“I’m not good at writing.” “I don’t really like reading.” “I don’t think of myself as a writer.” “Why do I need to learn how to write? I’m going to study engineering!”
My favorite moments teaching English come when students express doubts about the whole endeavor. Reading can seem exhausting, but when it comes to putting your own words down on the page, that gets even worse. And when you have to make an argument, or write your own poem… it all might sound overwhelming.
And yet the secret about writing – stories, poems, essays, novels, TV shows, Instagram captions – is that the magical part happens before you write anything. In my classes, I call it motive. The motive isn’t what you’re writing about: it’s why. Why do you care about something? What’s exciting to you? What makes you sit bolt upright at two o’clock, dazzled and obsessed, even if no one else cares?
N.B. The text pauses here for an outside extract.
Simulation summary

r²SCAN+rVV10 predicts that the band of the bend of SiH bonded to three Si (2 modes per cell) at the reacting site after the step SiH2Cl2(g) → SiHCl2* + H* (at the two atoms of one dimer (bare Si and bare Si)) on clean Si(001)-2×1 (2.4 nm² cell) (remark: the product may have lower forms) has an intensity-weighted band center in the harmonic approximation of 618 cm-1 and an ω_harm (D in place of H) of 462 cm-1.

First-principles data

Crystal  Symmetry  Functional  Volume [Å³ per atom]
Ag2ZnSiS4  Pc  PET-MAD-S 1.6 (machine-learned potential)  20.9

And that’s why studying English is amazing: by reading something great, you get to figure out what makes someone else tick. By writing something, you figure out what makes you tick. And by writing about what you’re reading, you get to do both: what makes you excited to figure out when you’re reading Hamlet, or Beloved, or “Jabberwocky”? Through reading and then writing about reading, you learn both about what’s going on inside the page, and what’s going on in you.
I fell in love with English when I realized the words on the page knew more about myself than I did. When I tried my hand at writing sonnets, fourteen-line poems with a strict rhyme and meter, at first I thought I wouldn’t be able to say anything. But then I realized that constraints freed me. I saw that by choosing my words so carefully, I was able to make an image and have an emotion I didn’t know I was having. As Emily Dickinson put it, “If I feel physically as if the top of my head were taken off, I know that is poetry.”
The truth is, you already are a writer. You’re great at it! And you get to keep writing for the rest of your life.